→ Work task: According to the article on uploading labeled images to Object Detection projects, what is the default value of the `<pose>` element?

→ Selected extract:
Upload Labeled Images to Object Detection Projects

Updated on 21 Dec 2024
7 Minutes to read

Print
Dark
Light
PDF

Article summary

Did you find this summary helpful?

Thank you for your feedback!

This article applies to these versions of LandingLens:

LandingLens	LandingLens on Snowflake
✓	✓ (see exceptions below)

If you have labeled images you want to upload to Object Detection projects, you can upload them in the Pascal VOC (Visual Object Classes) format. This format involves uploading the original (unlabeled) image and a corresponding XML file. The XML file contains the label (annotation) details of its paired image. The XML file essentially tells LandingLens where each label is on its associated image and what the name of the class is.

The image and XML file must have the same file name (with different extensions). For example:

vehicle_123.png
vehicle_123.xml

Note:

If you're using LandingLens on Snowflake, uploading Pascal VOC files is not supported when loading images from Snowflake stages. You can still upload the files from a hard drive.

Pascal VOC XML Files

When you upload an image and its corresponding XML file to an Object Detection project in LandingLens, the XML file must follow the format of the following code sample:

<?xml version='1.0' encoding='UTF-8'?>
<annotation>
  <object>
    <pose>Unspecified</pose>
    <occluded>0</occluded>
    <difficult>0</difficult>
    <truncated>0</truncated>
    <name>Diamond</name>
    <labeler>0f7936ab-7025-482f-9812-4d9c778e00f6</labeler>
    <bndbox>
      <xmax>926</xmax>
      <xmin>652</xmin>
      <ymax>3046</ymax>
      <ymin>2808</ymin>
    </bndbox>
  </object>
</annotation>

Pascal VOC Elements

The following table explains the elements in the Pascal VOC XML file.

Element	Definition	Example
`<?xml version='1.0' encoding='UTF-8'?>`	The XML preamble that defines the XML standard and encoding method.	`<?xml version='1.0' encoding='UTF-8'?>`
`<annotation>`	This element wraps around all objects.	`<annotation>`
`<object>`	This element wraps around all elements that define the labeled object.	`<object>`
`<pose>`	Identifies if the image is skewed. The default value is `Unspecified`, which means that the image is not skewed.	`<pose>Unspecified</pose>`
`<occluded>`	Indicates if the labeled object overlaps another labeled object. Values: The labeled object is not overlapped: `0` The labeled object is overlapped: `-1`	`<occluded>0</occluded>`
`<difficult>`	Indicates if the object is easy to detect. Values: The object is easy to detect: `0` The object is difficult to detect: `-1`	`<difficult>0</difficult>`
`<truncated>`	Indicates if a bounding box doesn't include the full object. This could happen because the object isn't fully in the frame (ex: the object is a cat but it's only halfway in the picture) or because there is something in front of the object. Values: The bounding box includes the full object: `0` The bounding box does not include the full object: `-1`	`<truncated>0</truncated>`
`<name>`	The name of the class (label). When the image and the corresponding XML file are uploaded to LandingLens, LandingLens converts this name into a class.	`<name>Diamond</name>`
`<bndbox>`	This element wraps around the dimensions for the edges of the bounding box, which is the rectangle around the labeled object.	`<bndbox>`
`<xmax>`	The distance from the left edge of the image to the right side of the bounding box (in pixels).	`<xmax>1032</xmax>`
`<xmin>`	The distance from the left edge of the image to the left side of the bounding box (in pixels).	`<xmin>2085</xmin>`
`<ymax>`	The distance from the top of the image to the bottom side of the bounding box (in pixels).	`<ymax>2800</ymax>`
`<ymin>`	The distance from the top of the image to the top side of the bounding box (in pixels).	`<ymin>2396</ymin>`
`<filename>`	The file name and image file extension of the image.	`<filename>IMG_6397.jpg</filename>`
`<segmented>`	Indicates if any of the bounding boxes are not rectangles (for example if one is a hexagon). Values: All bounding boxes are rectangles: `0` At least one bounding box is not a rectangle: `-1`	`<segmented>0</segmented>`
`<size>`	This element wraps around the dimensions of the image.	`<size>`
`<height>`	The height of the image (in pixels).	`<height>4032</height>`
`<width>`	The width of the image (in pixels).	`<width>3024</width>`

Convert to Pascal VOC

If you have images annotated in a format that is NOT Pascal VOC, you can use the Python scripts in this section to convert from YOLO or COCO to Pascal VOC.

→ Data shown:
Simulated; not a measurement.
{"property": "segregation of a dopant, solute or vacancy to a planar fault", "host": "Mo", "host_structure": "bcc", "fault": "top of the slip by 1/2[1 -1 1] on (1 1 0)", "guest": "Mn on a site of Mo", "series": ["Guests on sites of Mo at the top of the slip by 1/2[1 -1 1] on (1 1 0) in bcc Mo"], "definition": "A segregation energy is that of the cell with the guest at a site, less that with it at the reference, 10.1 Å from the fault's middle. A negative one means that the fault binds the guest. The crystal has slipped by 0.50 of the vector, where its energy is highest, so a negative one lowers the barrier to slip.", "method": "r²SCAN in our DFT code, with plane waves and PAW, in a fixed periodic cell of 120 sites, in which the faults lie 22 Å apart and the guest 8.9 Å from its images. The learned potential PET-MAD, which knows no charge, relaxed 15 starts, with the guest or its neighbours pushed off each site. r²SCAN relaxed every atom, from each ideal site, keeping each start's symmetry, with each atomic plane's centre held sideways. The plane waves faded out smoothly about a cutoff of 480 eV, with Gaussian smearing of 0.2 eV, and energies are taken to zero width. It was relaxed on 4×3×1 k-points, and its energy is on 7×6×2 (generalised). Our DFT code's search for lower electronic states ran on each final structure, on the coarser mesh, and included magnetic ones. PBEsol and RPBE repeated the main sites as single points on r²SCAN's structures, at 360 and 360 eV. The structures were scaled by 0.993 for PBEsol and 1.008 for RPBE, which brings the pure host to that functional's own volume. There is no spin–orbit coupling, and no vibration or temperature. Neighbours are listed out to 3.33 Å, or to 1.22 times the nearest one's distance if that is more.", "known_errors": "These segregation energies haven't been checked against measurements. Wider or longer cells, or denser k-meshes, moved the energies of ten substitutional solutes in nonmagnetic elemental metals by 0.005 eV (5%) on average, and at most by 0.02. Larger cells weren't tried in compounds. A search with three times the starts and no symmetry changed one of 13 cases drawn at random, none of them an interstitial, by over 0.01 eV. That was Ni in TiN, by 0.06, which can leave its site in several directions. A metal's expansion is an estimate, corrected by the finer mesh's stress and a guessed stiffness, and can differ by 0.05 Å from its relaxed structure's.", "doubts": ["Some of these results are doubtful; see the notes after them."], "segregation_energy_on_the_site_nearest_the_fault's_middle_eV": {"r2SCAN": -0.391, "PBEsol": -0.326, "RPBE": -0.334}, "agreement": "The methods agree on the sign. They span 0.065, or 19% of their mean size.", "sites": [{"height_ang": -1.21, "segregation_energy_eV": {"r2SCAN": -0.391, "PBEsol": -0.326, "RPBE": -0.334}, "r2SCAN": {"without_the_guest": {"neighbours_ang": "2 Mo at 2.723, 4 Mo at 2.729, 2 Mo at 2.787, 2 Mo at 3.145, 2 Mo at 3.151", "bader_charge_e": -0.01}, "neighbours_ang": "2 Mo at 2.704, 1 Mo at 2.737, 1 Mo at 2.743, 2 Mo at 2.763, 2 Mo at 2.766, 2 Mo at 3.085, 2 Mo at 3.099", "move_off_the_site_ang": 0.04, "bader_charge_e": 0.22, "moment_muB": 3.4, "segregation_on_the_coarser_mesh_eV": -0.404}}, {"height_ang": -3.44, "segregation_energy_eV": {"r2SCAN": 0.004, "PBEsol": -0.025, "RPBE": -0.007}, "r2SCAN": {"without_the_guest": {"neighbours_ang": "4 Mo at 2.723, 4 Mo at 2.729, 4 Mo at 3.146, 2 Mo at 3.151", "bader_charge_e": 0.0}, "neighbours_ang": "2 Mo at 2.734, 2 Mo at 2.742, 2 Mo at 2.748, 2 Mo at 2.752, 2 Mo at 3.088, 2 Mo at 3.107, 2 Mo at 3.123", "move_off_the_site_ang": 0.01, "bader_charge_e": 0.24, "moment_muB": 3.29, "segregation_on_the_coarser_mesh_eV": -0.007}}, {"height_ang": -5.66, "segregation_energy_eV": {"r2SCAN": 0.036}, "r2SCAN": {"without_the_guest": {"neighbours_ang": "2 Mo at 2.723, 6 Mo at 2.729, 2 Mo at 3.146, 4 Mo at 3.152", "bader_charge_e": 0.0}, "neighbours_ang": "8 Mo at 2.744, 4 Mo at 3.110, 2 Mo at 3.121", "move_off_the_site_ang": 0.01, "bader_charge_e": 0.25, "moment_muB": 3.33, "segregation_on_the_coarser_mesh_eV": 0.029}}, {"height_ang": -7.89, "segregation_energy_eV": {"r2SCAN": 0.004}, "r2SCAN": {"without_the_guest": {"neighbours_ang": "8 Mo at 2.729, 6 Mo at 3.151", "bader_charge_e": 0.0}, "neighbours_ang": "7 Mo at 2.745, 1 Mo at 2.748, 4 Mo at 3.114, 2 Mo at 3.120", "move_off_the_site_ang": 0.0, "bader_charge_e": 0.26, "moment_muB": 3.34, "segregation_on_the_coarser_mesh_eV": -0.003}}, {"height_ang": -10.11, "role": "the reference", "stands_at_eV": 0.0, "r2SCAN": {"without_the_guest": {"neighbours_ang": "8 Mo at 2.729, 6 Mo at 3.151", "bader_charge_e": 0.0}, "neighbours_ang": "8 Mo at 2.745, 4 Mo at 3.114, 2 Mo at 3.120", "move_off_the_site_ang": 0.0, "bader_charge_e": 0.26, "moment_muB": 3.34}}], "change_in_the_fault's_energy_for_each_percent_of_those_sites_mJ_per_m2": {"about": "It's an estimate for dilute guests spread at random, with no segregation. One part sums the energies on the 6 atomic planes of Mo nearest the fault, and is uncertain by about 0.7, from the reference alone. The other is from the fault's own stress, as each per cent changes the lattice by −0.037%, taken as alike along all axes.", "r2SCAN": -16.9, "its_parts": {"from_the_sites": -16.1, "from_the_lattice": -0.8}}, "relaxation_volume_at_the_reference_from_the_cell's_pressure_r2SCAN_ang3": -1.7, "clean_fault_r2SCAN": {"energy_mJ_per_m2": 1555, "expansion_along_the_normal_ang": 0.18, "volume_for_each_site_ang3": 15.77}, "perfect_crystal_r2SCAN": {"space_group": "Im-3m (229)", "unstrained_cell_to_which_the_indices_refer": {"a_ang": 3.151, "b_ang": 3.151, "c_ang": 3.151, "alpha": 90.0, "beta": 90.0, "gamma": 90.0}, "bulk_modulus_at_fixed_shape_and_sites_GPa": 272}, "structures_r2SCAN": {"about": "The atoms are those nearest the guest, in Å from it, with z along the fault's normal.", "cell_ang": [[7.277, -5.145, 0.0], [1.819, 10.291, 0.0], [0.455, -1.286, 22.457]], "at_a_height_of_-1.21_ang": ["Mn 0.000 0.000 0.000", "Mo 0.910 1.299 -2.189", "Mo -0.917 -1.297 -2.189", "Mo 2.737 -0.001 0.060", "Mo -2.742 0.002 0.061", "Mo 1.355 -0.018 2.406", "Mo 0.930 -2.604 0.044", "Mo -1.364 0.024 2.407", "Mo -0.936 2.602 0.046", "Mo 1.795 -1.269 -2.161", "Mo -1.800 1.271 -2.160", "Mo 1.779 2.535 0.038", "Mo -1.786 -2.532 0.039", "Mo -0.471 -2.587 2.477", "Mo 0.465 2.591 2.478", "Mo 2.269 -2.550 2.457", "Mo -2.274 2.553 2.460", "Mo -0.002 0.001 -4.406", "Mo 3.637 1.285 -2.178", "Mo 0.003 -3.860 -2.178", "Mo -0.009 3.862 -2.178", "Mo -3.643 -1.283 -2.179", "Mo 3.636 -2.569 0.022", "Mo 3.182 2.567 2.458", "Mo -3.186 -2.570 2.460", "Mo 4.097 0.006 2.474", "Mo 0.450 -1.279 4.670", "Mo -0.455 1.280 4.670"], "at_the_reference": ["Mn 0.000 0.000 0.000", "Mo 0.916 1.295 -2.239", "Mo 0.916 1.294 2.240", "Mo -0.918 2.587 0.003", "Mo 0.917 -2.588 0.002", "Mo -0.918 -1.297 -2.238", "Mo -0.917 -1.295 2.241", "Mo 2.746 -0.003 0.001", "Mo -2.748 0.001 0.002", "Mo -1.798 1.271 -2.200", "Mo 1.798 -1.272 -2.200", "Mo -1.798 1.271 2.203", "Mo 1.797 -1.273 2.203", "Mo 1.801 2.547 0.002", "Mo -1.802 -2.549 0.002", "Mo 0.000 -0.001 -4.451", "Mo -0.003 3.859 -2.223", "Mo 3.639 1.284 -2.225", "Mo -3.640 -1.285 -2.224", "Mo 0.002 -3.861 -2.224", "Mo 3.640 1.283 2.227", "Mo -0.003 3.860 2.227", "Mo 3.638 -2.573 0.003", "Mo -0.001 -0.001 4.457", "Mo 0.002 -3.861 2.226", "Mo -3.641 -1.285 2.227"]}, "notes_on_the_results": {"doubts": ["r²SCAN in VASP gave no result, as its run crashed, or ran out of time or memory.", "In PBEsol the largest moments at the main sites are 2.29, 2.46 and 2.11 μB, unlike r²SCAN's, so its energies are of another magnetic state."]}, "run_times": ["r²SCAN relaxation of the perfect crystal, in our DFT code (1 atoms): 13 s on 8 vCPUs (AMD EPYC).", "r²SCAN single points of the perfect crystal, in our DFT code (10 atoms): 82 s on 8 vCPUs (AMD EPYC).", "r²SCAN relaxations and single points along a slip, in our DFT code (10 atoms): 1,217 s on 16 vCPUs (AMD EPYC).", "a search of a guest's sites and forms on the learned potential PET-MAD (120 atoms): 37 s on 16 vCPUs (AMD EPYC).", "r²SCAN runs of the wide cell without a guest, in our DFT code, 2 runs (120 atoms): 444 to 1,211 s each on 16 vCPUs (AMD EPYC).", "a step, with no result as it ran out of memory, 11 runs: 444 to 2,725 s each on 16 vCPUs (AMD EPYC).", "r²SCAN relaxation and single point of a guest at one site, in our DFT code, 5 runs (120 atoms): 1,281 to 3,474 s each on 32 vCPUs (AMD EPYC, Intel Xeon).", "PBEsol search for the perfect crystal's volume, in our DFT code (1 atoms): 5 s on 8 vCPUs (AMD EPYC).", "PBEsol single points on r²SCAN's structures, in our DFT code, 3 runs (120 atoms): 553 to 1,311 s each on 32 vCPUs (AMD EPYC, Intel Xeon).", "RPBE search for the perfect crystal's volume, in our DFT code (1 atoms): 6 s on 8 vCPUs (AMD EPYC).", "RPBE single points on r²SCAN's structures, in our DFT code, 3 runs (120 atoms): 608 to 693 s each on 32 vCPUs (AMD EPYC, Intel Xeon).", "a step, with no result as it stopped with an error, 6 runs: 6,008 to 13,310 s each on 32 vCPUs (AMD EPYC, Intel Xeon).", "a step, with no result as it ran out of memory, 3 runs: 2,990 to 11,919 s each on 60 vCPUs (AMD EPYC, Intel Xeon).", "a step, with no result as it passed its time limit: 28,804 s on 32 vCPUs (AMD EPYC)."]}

→ Task solution: `Unspecified`